Source text -
Americans Give Chiefs A Beating Tri-City Rides Early Lead To 6-3 Victory In Game Featuring Third-Period Brawl

In a series renowned for its unpredictability, this one raised the Tri-City-Spokane weirdness to the next level.

Playing without two top goal-scorers, Jan Hrdina and Greg Leeb, playing on the road in front of a sellout crowd against a contender that almost had to win, the Spokane Chiefs could have expected the 6-3 Friday night thrashing they got from the Tri-City Americans.

But then the expected never plays much of a role in a Spokane-Tri-City hockey game.

Ten players - six from Tri-City, five from Spokane - were ejected in a wild third period.

“You never know what to expect,” said Tri-City’s Boyd Olson, who buried the Chiefs with three goals - his first career hat trick - and an assist. “It can be finesse or all brawls.”

Required tasks -
(a) In the hockey story above, which two top goal-scorers were the Spokane Chiefs missing?
(b) Say yes or no to whether each statement agrees with the hockey story, and quote the words that settle it: (i) the Chiefs played at home, (ii) the game was on a Friday night, (iii) Boyd Olson had scored a hat trick earlier in his career.

Records shown -
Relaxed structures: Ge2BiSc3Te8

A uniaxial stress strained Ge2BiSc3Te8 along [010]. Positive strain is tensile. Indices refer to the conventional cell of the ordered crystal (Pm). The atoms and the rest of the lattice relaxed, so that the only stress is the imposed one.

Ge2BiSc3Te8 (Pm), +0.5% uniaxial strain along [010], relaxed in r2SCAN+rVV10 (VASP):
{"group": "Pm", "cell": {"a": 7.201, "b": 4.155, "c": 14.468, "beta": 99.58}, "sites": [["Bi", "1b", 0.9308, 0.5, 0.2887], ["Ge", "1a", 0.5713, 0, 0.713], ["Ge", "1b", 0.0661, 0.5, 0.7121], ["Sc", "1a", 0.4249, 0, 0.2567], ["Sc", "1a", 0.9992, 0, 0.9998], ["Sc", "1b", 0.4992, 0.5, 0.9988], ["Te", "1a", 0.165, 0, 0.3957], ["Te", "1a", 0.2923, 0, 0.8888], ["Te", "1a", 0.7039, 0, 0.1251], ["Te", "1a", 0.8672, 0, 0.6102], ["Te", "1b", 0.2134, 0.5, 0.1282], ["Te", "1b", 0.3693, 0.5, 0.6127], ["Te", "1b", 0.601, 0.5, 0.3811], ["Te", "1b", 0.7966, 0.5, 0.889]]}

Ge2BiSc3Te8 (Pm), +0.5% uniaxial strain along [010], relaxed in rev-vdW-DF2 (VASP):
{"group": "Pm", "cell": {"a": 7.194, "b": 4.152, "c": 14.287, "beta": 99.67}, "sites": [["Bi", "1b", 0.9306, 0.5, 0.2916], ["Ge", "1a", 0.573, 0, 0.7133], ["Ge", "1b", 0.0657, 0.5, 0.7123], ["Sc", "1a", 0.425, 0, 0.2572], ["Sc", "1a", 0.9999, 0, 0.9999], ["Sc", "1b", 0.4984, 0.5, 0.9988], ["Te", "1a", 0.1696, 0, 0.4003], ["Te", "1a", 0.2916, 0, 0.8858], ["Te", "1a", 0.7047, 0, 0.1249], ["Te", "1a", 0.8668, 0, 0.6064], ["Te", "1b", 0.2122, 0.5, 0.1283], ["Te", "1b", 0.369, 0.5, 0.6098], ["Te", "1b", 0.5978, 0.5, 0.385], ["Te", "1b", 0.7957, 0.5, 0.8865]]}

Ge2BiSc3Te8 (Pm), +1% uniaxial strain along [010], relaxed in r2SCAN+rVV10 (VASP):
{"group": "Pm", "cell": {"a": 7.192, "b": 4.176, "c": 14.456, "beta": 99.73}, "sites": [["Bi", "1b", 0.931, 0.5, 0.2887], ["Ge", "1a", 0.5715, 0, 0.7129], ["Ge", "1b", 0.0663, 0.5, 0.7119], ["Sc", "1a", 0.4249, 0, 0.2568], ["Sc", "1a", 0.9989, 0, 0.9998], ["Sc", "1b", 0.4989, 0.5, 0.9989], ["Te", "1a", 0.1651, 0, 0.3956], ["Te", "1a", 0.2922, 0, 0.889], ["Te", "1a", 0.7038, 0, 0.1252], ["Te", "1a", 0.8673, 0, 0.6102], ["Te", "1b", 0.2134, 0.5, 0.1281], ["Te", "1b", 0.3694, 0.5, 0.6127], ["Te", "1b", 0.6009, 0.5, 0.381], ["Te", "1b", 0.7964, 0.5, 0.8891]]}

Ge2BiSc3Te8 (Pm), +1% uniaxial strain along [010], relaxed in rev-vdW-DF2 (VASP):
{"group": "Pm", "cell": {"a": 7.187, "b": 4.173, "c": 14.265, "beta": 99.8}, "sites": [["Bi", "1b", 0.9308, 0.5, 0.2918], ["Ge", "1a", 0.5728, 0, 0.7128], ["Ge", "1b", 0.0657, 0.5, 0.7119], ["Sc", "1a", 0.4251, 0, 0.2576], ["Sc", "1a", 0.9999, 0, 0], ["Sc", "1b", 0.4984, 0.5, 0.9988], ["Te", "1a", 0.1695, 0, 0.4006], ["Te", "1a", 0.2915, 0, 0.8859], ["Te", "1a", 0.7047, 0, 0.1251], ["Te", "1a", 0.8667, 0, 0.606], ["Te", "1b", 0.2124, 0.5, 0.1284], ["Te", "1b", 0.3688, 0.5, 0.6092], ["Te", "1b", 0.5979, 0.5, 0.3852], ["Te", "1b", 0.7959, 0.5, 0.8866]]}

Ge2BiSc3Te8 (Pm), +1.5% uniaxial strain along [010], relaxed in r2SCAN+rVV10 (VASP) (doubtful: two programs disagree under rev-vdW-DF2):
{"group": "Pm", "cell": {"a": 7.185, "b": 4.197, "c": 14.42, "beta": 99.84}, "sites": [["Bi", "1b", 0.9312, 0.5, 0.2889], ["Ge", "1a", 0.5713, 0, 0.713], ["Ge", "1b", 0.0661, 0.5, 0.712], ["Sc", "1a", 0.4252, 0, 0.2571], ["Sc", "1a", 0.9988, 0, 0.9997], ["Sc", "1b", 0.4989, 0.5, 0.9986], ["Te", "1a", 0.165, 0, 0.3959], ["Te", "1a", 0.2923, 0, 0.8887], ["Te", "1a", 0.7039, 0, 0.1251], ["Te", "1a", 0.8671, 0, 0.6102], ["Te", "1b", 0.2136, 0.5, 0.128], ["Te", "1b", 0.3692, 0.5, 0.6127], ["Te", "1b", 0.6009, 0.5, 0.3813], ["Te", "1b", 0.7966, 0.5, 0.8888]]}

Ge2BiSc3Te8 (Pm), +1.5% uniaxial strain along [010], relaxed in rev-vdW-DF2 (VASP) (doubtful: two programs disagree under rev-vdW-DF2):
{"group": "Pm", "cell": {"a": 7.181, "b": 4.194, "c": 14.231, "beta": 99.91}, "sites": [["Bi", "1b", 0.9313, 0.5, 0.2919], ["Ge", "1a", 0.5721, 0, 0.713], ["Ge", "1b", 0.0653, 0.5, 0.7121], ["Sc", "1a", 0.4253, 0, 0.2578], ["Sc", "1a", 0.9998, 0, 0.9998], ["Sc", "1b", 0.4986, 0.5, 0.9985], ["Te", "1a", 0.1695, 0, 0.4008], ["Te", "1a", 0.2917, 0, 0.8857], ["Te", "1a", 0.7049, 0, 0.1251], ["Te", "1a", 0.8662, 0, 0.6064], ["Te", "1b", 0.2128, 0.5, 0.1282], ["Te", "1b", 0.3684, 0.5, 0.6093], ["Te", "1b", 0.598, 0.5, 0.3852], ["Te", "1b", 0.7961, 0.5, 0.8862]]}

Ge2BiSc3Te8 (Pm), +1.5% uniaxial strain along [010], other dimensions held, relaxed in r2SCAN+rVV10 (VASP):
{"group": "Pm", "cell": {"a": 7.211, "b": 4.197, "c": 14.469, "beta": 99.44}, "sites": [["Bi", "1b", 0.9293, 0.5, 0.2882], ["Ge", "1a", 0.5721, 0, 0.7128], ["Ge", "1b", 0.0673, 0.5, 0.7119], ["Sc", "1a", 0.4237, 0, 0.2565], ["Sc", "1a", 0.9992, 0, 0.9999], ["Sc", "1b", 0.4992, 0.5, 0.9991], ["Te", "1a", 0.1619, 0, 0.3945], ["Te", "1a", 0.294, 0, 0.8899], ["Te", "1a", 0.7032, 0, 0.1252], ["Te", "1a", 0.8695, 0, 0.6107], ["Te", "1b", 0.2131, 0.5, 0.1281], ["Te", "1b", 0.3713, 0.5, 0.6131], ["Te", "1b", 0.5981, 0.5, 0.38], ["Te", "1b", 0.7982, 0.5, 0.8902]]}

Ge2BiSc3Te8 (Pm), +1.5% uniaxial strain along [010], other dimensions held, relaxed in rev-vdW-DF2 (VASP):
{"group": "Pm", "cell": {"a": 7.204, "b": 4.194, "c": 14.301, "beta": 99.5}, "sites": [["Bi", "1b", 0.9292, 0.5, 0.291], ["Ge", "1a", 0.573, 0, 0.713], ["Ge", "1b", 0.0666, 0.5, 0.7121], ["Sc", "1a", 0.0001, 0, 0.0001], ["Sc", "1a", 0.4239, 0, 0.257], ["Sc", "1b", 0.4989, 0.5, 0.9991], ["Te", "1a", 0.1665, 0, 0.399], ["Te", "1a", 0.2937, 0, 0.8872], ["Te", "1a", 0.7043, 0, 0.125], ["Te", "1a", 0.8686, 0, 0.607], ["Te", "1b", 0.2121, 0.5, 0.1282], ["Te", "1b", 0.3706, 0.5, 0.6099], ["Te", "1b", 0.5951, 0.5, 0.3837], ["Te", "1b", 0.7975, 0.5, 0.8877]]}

Task-by-task solutions -
(a) Jan Hrdina and Greg Leeb.

(b)
(i) No: "playing on the road"
(ii) Yes: "the 6-3 Friday night thrashing"
(iii) No: "his first career hat trick"